Stand Up, and Kneel Down for Your Priests
It is time for all Catholics to reclaim and recover a sense of awe in the face of the priesthood. It is time for us to rediscover the beauty of the priesthood. It is time for the faithful to stand up for their beloved priests and, even more importantly, to kneel down for them before Christ in grateful adoration and supplication.
The priesthood of Jesus Christ has, over the past decade, been dragged through the mud. The sins and weaknesses of a few — and these cannot in any way be minimized, rationalized, or condoned: they can only be humbly confessed and mercifully forgiven — these sins and weaknesses have, in fact, covered the Face of Christ the Priest with filth, and caused His Bride the Church to weep tears of bitterness and shame.
Say what you will, the promises of the Lord uttered through the mouth of His prophet remain, because the Word of the Lord endures forever: “Her priests I will clothe with holiness, and her faithful will ring out their joy” (Ps 131:16).

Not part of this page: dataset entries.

Simulation summary

* SiI₃CH₃(ads) on the mixed Mo–Si termination of tetragonal MoSi₂(110): detailed balance with unit sticking on rev-vdW-DF2 (remark: this method missed its lab check on binding energies) log10(k_des/s⁻¹) at 200 °C -12.6, log10(k_des/s⁻¹) at 300 °C -7.4, log10(k_des/s⁻¹) at 400 °C -3.7
* CH2CHCCH adsorbed on Mo(321): detailed balance with unit sticking on r2SCAN+rVV10//rev-vdW-DF2 (remark: the same calculation in rev-vdW-DF2 missed its lab check on binding energies) log10(k_des/s⁻¹) at 200 °C -38.8, log10(k_des/s⁻¹) at 300 °C -28.7, log10(k_des/s⁻¹) at 400 °C -21.6
* CO adsorbed on Al-terminated θ-CuAl2(001): detailed balance with unit sticking on r2SCAN+rVV10//rev-vdW-DF2 (remark: the same calculation in rev-vdW-DF2 missed its lab check on binding energies) log10(k_des/s⁻¹) at 200 °C 8.7, log10(k_des/s⁻¹) at 300 °C 10.1, log10(k_des/s⁻¹) at 400 °C 11.1
* SiH₃CH₃/HfSi(210) (Si termination, lattice parameters b < c < a): detailed balance with unit sticking on r2SCAN+rVV10//rev-vdW-DF2 (remark: the same calculation in rev-vdW-DF2 missed its lab check on binding energies) log10(k_des/s⁻¹) at 200 °C 2.7, log10(k_des/s⁻¹) at 300 °C 5.1, log10(k_des/s⁻¹) at 400 °C 6.8
* CH₃F on Si-terminated C54-TiSi₂(111): detailed balance with unit sticking on optB88-vdW//rev-vdW-DF2 (remark: the same calculation in rev-vdW-DF2 missed its lab check on binding energies) log10(k_des/s⁻¹) at 200 °C 11.9, log10(k_des/s⁻¹) at 300 °C 12.1, log10(k_des/s⁻¹) at 400 °C 12.2
* CH₃CHCH₂* on Ru(101̄5): detailed balance with unit sticking on RPBE//rev-vdW-DF2 (remark: the same calculation in rev-vdW-DF2 missed its lab check on binding energies) log10(k_des/s⁻¹) at 200 °C 7.3, log10(k_des/s⁻¹) at 300 °C 8.9, log10(k_des/s⁻¹) at 400 °C 10.0
* AlClI₂/NiAl(110) with mixed Al/Ni termination: detailed balance with unit sticking on optB88-vdW//rev-vdW-DF2 (remark: the same calculation in rev-vdW-DF2 missed its lab check on binding energies; a pose with a barely broken bond is lower; some starts fell apart, so it may be short-lived) log10(k_des/s⁻¹) at 200 °C -2.8, log10(k_des/s⁻¹) at 300 °C 0.6, log10(k_des/s⁻¹) at 400 °C 3.0
* cyclic fragment cyclo[CH₂CH₂CH₂CHCH] on the Si-terminated IrSi(011) slab (cell axes b < a < c): detailed balance with unit sticking on rev-vdW-DF2 (remark: this method missed its lab check on binding energies) log10(k_des/s⁻¹) at 200 °C 5.8, log10(k_des/s⁻¹) at 300 °C 8.0, log10(k_des/s⁻¹) at 400 °C 9.4
* TaCl5 adsorbed on Al-terminated Al3Ta(110): detailed balance with unit sticking on rev-vdW-DF2 (remark: this method missed its lab check on binding energies) log10(k_des/s⁻¹) at 200 °C -6.3, log10(k_des/s⁻¹) at 300 °C -2.2, log10(k_des/s⁻¹) at 400 °C 0.6
* AlCpI2 adsorbed on Al/Rh-terminated RhAl(110): detailed balance with unit sticking on optB88-vdW//rev-vdW-DF2 (remark: the same calculation in rev-vdW-DF2 missed its lab check on binding energies; some starts fell apart, so it may be short-lived) log10(k_des/s⁻¹) at 200 °C -11.9, log10(k_des/s⁻¹) at 300 °C -6.5, log10(k_des/s⁻¹) at 400 °C -2.7
* CpH adsorbed on Al/Ir-terminated IrAl(110): detailed balance with unit sticking on rev-vdW-DF2 (remark: this method missed its lab check on binding energies) log10(k_des/s⁻¹) at 200 °C -2.9, log10(k_des/s⁻¹) at 300 °C 0.8, log10(k_des/s⁻¹) at 400 °C 3.4
* Ti(C₆H₆)₂/Al₃Ti(110) (Al-terminated): detailed balance with unit sticking on r2SCAN+rVV10//rev-vdW-DF2 (remark: the same calculation in rev-vdW-DF2 missed its lab check on binding energies) log10(k_des/s⁻¹) at 200 °C 9.3, log10(k_des/s⁻¹) at 300 °C 10.5, log10(k_des/s⁻¹) at 400 °C 11.4
* RuI3 adsorbed on Ru/Si-terminated CsCl-type RuSi(110): detailed balance with unit sticking on optB88-vdW//rev-vdW-DF2 (remark: the same calculation in rev-vdW-DF2 missed its lab check on binding energies) log10(k_des/s⁻¹) at 200 °C -35.4, log10(k_des/s⁻¹) at 300 °C -25.9, log10(k_des/s⁻¹) at 400 °C -19.2
* MeCpH adsorbed on Rh(211), MeCpH: 1-methylcyclopentadiene: detailed balance with unit sticking on r2SCAN+rVV10//rev-vdW-DF2 (remark: the same calculation in rev-vdW-DF2 missed its lab check on binding energies; the slab's lower magnetic state isn't used) log10(k_des/s⁻¹) at 200 °C -15.8, log10(k_des/s⁻¹) at 300 °C -9.8, log10(k_des/s⁻¹) at 400 °C -5.7
* HCN adsorbed on Si-terminated TaSi2(10-12): detailed balance with unit sticking on RPBE//rev-vdW-DF2 (remark: the same calculation in rev-vdW-DF2 missed its lab check on binding energies) log10(k_des/s⁻¹) at 200 °C 4.8, log10(k_des/s⁻¹) at 300 °C 7.0, log10(k_des/s⁻¹) at 400 °C 8.5
* adsorbed CH₂CHCHCCH₂ on the Si-terminated (011) facet of PtSi (axes chosen so that b < a < c): detailed balance with unit sticking on optB88-vdW//rev-vdW-DF2 (remark: the same calculation in rev-vdW-DF2 missed its lab check on binding energies) log10(k_des/s⁻¹) at 200 °C -11.6, log10(k_des/s⁻¹) at 300 °C -6.3, log10(k_des/s⁻¹) at 400 °C -2.7
* CH₂NH* on Cu(111): detailed balance with unit sticking on rev-vdW-DF2 (remark: this method missed its lab check on binding energies) log10(k_des/s⁻¹) at 200 °C 8.8, log10(k_des/s⁻¹) at 300 °C 10.0, log10(k_des/s⁻¹) at 400 °C 10.8
* SiH₂F₂ adsorbed on Ni-terminated δ-Ni₂Si(100) (axes b < a < c): detailed balance with unit sticking on RPBE//rev-vdW-DF2 (remark: the same calculation in rev-vdW-DF2 missed its lab check on binding energies) log10(k_des/s⁻¹) at 200 °C 4.8, log10(k_des/s⁻¹) at 300 °C 6.8, log10(k_des/s⁻¹) at 400 °C 8.2
* SiCl₃F/NbSi₂(101̄2) (Si-terminated): detailed balance with unit sticking on optB88-vdW//rev-vdW-DF2 (remark: the same calculation in rev-vdW-DF2 missed its lab check on binding energies) log10(k_des/s⁻¹) at 200 °C 11.4, log10(k_des/s⁻¹) at 300 °C 12.1, log10(k_des/s⁻¹) at 400 °C 12.6
* SiCl₃I/CoSi(100) with mixed Co/Si termination: detailed balance with unit sticking on optB88-vdW//rev-vdW-DF2 (remark: the same calculation in rev-vdW-DF2 missed its lab check on binding energies) log10(k_des/s⁻¹) at 200 °C 6.0, log10(k_des/s⁻¹) at 300 °C 7.8, log10(k_des/s⁻¹) at 400 °C 9.0
* SiCl2 adsorbed on Si-terminated Mo5Si3(110): detailed balance with unit sticking on r2SCAN+rVV10//rev-vdW-DF2 (remark: the same calculation in rev-vdW-DF2 missed its lab check on binding energies) log10(k_des/s⁻¹) at 200 °C -12.9, log10(k_des/s⁻¹) at 300 °C -7.8, log10(k_des/s⁻¹) at 400 °C -4.2
* TaCl₄ adsorbate on an ε-TaN(101̄1) slab with N termination: detailed balance with unit sticking on RPBE//rev-vdW-DF2 (remark: the same calculation in rev-vdW-DF2 missed its lab check on binding energies) log10(k_des/s⁻¹) at 200 °C -15.3, log10(k_des/s⁻¹) at 300 °C -9.4, log10(k_des/s⁻¹) at 400 °C -5.3
* CH₃CH₂CH₂CH₃ on Si-terminated tetragonal WSi₂(112): detailed balance with unit sticking on optB88-vdW//rev-vdW-DF2 (remark: the same calculation in rev-vdW-DF2 missed its lab check on binding energies) log10(k_des/s⁻¹) at 200 °C 10.7, log10(k_des/s⁻¹) at 300 °C 11.4, log10(k_des/s⁻¹) at 400 °C 11.9
* CH₂CCH₂* on Ir(111): detailed balance with unit sticking on rev-vdW-DF2 (remark: this method missed its lab check on binding energies) log10(k_des/s⁻¹) at 200 °C -9.6, log10(k_des/s⁻¹) at 300 °C -4.8, log10(k_des/s⁻¹) at 400 °C -1.5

cubic Mg₃SiN in Pm-3m; PBEsol; B_0: 86 GPa
orthorhombic ScHf₂Ir₂PdBiSb₂ in Imm2; r2SCAN; magnetic moment per atom: 0.00 μB/atom
triclinic (BF₃)(CF₄)₂(ClO₂F) in P1, gap: G0W0; G0W0 from r2SCAN; computed lowest direct QP bandgap (G0W0, before subtracting the exciton binding energy): 9.59 eV
bismuthinite (Bi₂S₃); r2SCAN+D4; magnetic moment per atom: 0.00 μB/atom
tetragonal ZrSi₂ in P4₂/nmc, (116) slab; r2SCAN; work function φ: 4.26 eV [expt.: ZrSi2 (Cmcm): work function = 3.95 eV]
triclinic Ga₂OF₄ in P-1, (011) slab; r2SCAN; specific surface energy: 0.54 J/m2
Ge2TeSe in R3m; r2SCAN+rVV10; B_0: 39 GPa [expt.: Ge2TeSe (alloy, R3m): bulk modulus = 43 GPa (synchrotron powder XRD in a diamond anvil cell)]
wurtzite InSb; HSE06, on the structure from r2SCAN+rVV10, of the electrons alone, at long wavelengths; HSE06 birefringence: 0.060; refractive index n (HSE06): 3.635 [expt.: InSb (F-43m): refractive index = 4]
rhombohedral LaLuO₃ in R-3, temperature: 300; Boltzmann equation in PET-MAD, on a structure that the potential relaxed and DFT didn't; mean LTC at 300 K (phonon Boltzmann equation, machine-learned force field): 6.04 W/m-K; highest principal lattice thermal conductivity at 300 K from the Peierls–Boltzmann equation with a machine-learned force field: 6.41 W/m-K; lowest principal lattice thermal conductivity (LTC) at 300 K from a phonon BTE calculation with a machine learning potential (MLP): 5.31 W/m-K; lattice thermal conductivity anisotropy ratio κ_max/κ_min at 300 K (BTE, machine-learned potential): 1.21; MLIP-BTE average κ_lat at 300 K with no isotope scattering: 6.04 W/m-K; average phonon broadening relative to mode frequency at 300 K from the BTE with a machine-learning force field: 2.70 %
NaGaTe2 in Pmc21; DD-r2SCANH with spin-orbit coupling; computed E_g: 1.60 eV
Ca3N2 in R-3c; r2SCAN; lattice thermal conductivity along the a axis at 300 K from the Boltzmann transport equation with r2SCAN: 6.96 W/m-K; b-axis lattice thermal conductivity at 300 K from the Boltzmann transport equation with r2SCAN: 6.96 W/m-K; c-axis lattice thermal conductivity at 300 K from the Boltzmann transport equation with r2SCAN: 8.21 W/m-K; MFP below which phonons contribute 50% of κ_lat at 300 K (r²SCAN, BTE): 35.1 nm; isotropic average of the lattice thermal conductivity tensor at 300 K without isotopic disorder (phonon Boltzmann equation, r2SCAN meta-GGA): 7.46 W/m-K; fractional four-phonon contribution to the inverse lifetime of heat-carrying phonons at 300 K from Boltzmann transport theory at the r2SCAN level: 3.5 %
orthorhombic MoRuP; r2SCAN; B_0: 277 GPa
tetragonal PbHg₃Au₈O₁₆ in P-4; r2SCAN+rVV10; mass density: 11.82 g/cm3; E_coh per atom: 3.32 eV atom⁻¹
monoclinic K₃Li₂Cu₃Ti₄O₁₂ in C2/m; r2SCAN+U; optical dielectric constant: 4.92; minimum optical phonon frequency at q = 0: 65 cm-1; maximum phonon frequency ω_max at Γ (with NAC): 765 cm-1; wavenumber of the lowest infrared-active vibration: 113 cm-1; static birefringence: 2.42
BaCa4Ge2N6 in C2/m; r2SCAN; V/N: 15.9 Å^3/atom
orthorhombic MgTe₂ in Pbca, temperature: 600, bands: hse06, carriers: holes, doping: 19; AMSET without the carriers' screening of phonons (r2SCAN's bands fitted to HSE06's, with spin-orbit coupling); Seebeck coefficient calculated with AMSET at 600 K and a hole concentration of 10¹⁹ cm⁻³: 443 μV/K; p-type PF_max (AMSET, 600 K): 14.3 μW/(cm K²); doping-optimised p-type AMSET power factor along the most favourable axis at 600 K: 19.7 μW/(cm K²); AMSET p-type PF_best/PF_worst at 600 K and the optimal doping for the best axis: 2.1; ZT_max (p-type, T = 600 K, κ_ph assumed): 0.62
Re14RuOs in P-6m2; r2SCAN; B_0: 385 GPa
monoclinic Ga₂O₃, temperature: 300; r2SCAN; c-axis lattice thermal conductivity at 300 K from the Boltzmann transport equation with r2SCAN: 16.91 W/m-K; r2SCAN-calculated κ_ph/CLTE at T = 300 K: 3.43 MW/m [expt.: thermal conductivity = 21 W/(m K) (β)]
tetragonal NbVN in P4/nmm, spin-orbit: if heavy; phonons alone in r2SCAN, at 300 K; phonon contribution to the electrical resistivity at 300 K at the r2SCAN level, with any spin-orbit coupling (SOC) correction included: 19.23 μΩ cm; conduction-electron mean free path at 300 K calculated with r2SCAN plus any correction for spin-orbit interaction: 5.8 nm
rhombohedral Mg₂AlNbO₆ in R3, temperature: 300; r2SCAN; c-axis lattice thermal conductivity at 300 K from the Boltzmann transport equation with r2SCAN: 7.47 W/m-K
cubic ordered Cd₀.₅Zn₀.₅Al₂O₄ in F-43m, (311) slab; r2SCAN (remark: may be polar); specific surface energy: 1.66 J/m2
Ba4ZnGaN4 in I41/amd, (001) surface; r2SCAN+rVV10 (remark: perhaps lowered by a distortion); specific surface energy: 0.65 J/m2
hexagonal HfTaCP in P6₃mc; r2SCAN; computed E_g: 0.00 eV
monoclinic ordered BiSbTe₀.₅Se₂.₅S in Cm; r2SCAN+rVV10; rigidity modulus: 13 GPa; Young modulus: 34 GPa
| crystal | space group | system | functional | remark | result |
|---|---|---|---|---|---|
| lithium silver lutetium selenide Li3AgLu4Se8 | P-3m1, no. 164 | - | hybrid DFT (HSE06) | - | calculated band gap 2.03 eV |
| Ni5O3S5 | Cm, no. 8 | - | HSEsol | - | density of states within about 0.4 eV of the Fermi level 0.230 states/eV per atom |
| ordered LiInTe1.5S0.5 | C2, no. 5 | - | PET-OMAD-S (machine-learned potential) | without LO-TO splitting | highest zone-center phonon 376 cm⁻¹ |
| SrPtPb intermetallic | P-6m2, no. 187 | - | DFT (PBEsol) | - | formation energy -0.57 eV per atom |
| HfMnPtRh intermetallic | F-43m, no. 216 | - | DFT (r2SCAN) | - | calculated band gap 0.00 eV |
| Ir2Ga2Sn intermetallic | P-3m1, no. 164 | - | DFT (r2SCAN) | without LO-TO splitting | highest zone-center phonon 230 cm⁻¹ |
| CaO11Sb2Ta2 | Cm, no. 8 | - | DFT (r2SCAN) | - | volume 15.0 Å³ per atom |
| ordered Bi4Te0.5Se1.5S | Pm, no. 6 | - | r2SCAN+D3(BJ) | - | lattice constant a 7.361 Å; lattice constant b 4.258 Å; lattice constant c 13.90 Å; density 8.138 g/cm³; mean distance to the nearest neighbour 2.932 Å; β of the conventional cell 100.3 ° |
| MgZn4S3Se2 | Imm2 | - | hybrid DFT (HSE06) | - | calculated smallest direct gap 2.954 eV |
| iron nickel silicide Fe3Ni4Si | I4/mmm, no. 139 | - | PET-OMat-S (machine-learned potential) | - | bulk modulus 181 GPa |
| cesium iron fluoride Cs2FeF6 | P-3m1, no. 164 | antiferromagnetic order between adjacent (0001) planes | DFT (PBEsol) | - | volume 17.8 Å³ per atom |
| Ba4PtLi intermetallic | C2/m, no. 12 | - | PET-OMat-S (machine-learned potential) | - | formation energy -0.25 eV per atom |
| ScTiCu intermetallic | Cmmm, no. 65 | - | optB88-vdW | - | density of states within about 0.2 eV of the Fermi level 1.485 states/eV per atom; largest spin moment on one atom 0.000 μB |
| MgIrSn2 intermetallic | Cmcm, no. 63 | +3% axial strain along [001] at fixed cross-section | DFT (r2SCAN) | - | mean distance to the nearest neighbour 2.769 Å; shortest distance from Ir to its first shell of neighbours 2.752 Å; longest distance from Ir to its first shell of neighbours 2.931 Å |
| ordered Mg1.5Zn0.5InPN4 | P1, no. 1 | - | PET-OMat-S (machine-learned potential) | - | formation energy -0.64 eV per atom |
| Ta2MoS5Se | Cm | - | r2SCAN-L | doubtful: it includes the strain energy of another functional's geometry | formation energy -1.05 eV per atom |
| HgMg2S3 | P3m1 | - | PET-OMat-S (machine-learned potential) | - | volume 24.3 Å³ per atom |
| Sc2Ge3 | Immm | - | PET-MAD-S 1.6 (machine-learned potential) | - | formation energy -0.69 eV per atom |
| C6N4 | Pm-3m | - | HSE06+D3 | - | calculated band gap 4.69 eV |
| scandium indium oxide Sc3InO | Pm-3m, no. 221 | - | OFR2 | - | volume 17.2 Å³ per atom |
| chromium iron sulfide CrFe2S4 | P-1, no. 2 | - | DFT (r2SCAN) | - | density of states within about 0.4 eV of the Fermi level 0.498 states/eV per atom; spin polarisation near the Fermi level -6.38 %; largest spin moment on one atom 2.314 μB |
| Nb2SSe9Sn3 | P3m1, no. 156 | biaxially strained by +1.5% in the (0001) plane | r2SCAN+rVV10 | - | strain normal to the (0001) plane -1.057 % |
| Sn3SeTe2 | P-3m1 | P3m1 order with 17% unlike pairs | WC | doubtful: it includes the strain energy of another functional's geometry | energy relative to the P-3m1 order with 33% unlike pairs 1.107 meV/atom |
| Ti2CuAl | P21/m | +2.4% uniaxial strain along [100], other dimensions held | EAM (force field) | doubtful: it relaxed to a cell whose proportions differ from the given one's by over 8% | energy relative to the unstrained cell 2.667 meV/atom; uniaxial stress, positive in tension 2.160 GPa |
| Cu2CrGeSe4 | I-42m | on the lattice of Cu2CrSiSe4 | DFT (PBEsol) | - | calculated band gap 0.00 eV |
| AlLaO6ScY | R3, no. 146 | - | GW (G0W0 from PBE) | - | calculated band gap 6.27 eV |
| Ag2TeCl6 | R-3 | R3 order with 67% unlike pairs | rev-vdW-DF2 | - | energy relative to the R-3 order with 67% unlike pairs 0.001 meV/atom |
| Ag9Cu intermetallic | P4/m, no. 83 | biaxially strained by +1.5% in the (100) plane | DFT (PBEsol) | - | volume 16.3 Å³ per atom |
| Nb3SSe7Ti | P3m1, no. 156 | - | N12 | - | calculated band gap 0.00 eV |
| Pb2Cd3SnS6 | P3m1 | - | MS-PBEl | - | volume 23.3 Å³ per atom |
| CoFe6 | R-3m | - | MACE-MPA-0 (machine-learned potential) | - | volume 11.8 Å³ per atom |
| barium ruthenium oxide BaRuO4 | I41/amd, no. 141 | - | PBEsol+DMFT | - | calculated band gap 0.43 eV |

The Priest Continues the Work of Redemption on Earth
Seven years ago, in declaring a Year of the Priesthood, Pope Benedict XVI invited the whole Church to listen to the teachings of the parish priest of Ars, and to take them to heart. Here is the remedy we have been waiting for: the words of a holy priest on the priesthood:
Were we to fully realize what a priest is on earth, we would die: not of fright, but of love… Without the priest, the passion and death of our Lord would be of no avail. It is the priest who continues the work of redemption on earth… What use would be a house filled with gold, were there no one to open its door? The priest holds the key to the treasures of heaven: it is he who opens the door: he is the steward of the good Lord; the administrator of his goods … Leave a parish for twenty years without a priest, and they will end by worshiping the beasts there … The priest is not a priest for himself, he is a priest for you.
A Sacerdotal Pentecost
No priest is for himself. Each and every priest is for the Church. Pray, then, and fast for priests. Beseech the Father to glorify the priesthood of His Son by a new outpouring of the Divine Comforter over the priests of the entire world. Ask boldly for a Sacerdotal Pentecost. Only by the action of the Holy Ghost will priests be “sanctified in the truth” (Jn 17:17). Only by the action of the Holy Ghost will priests recover the ardour of their first love and the zeal of the prophets and saints.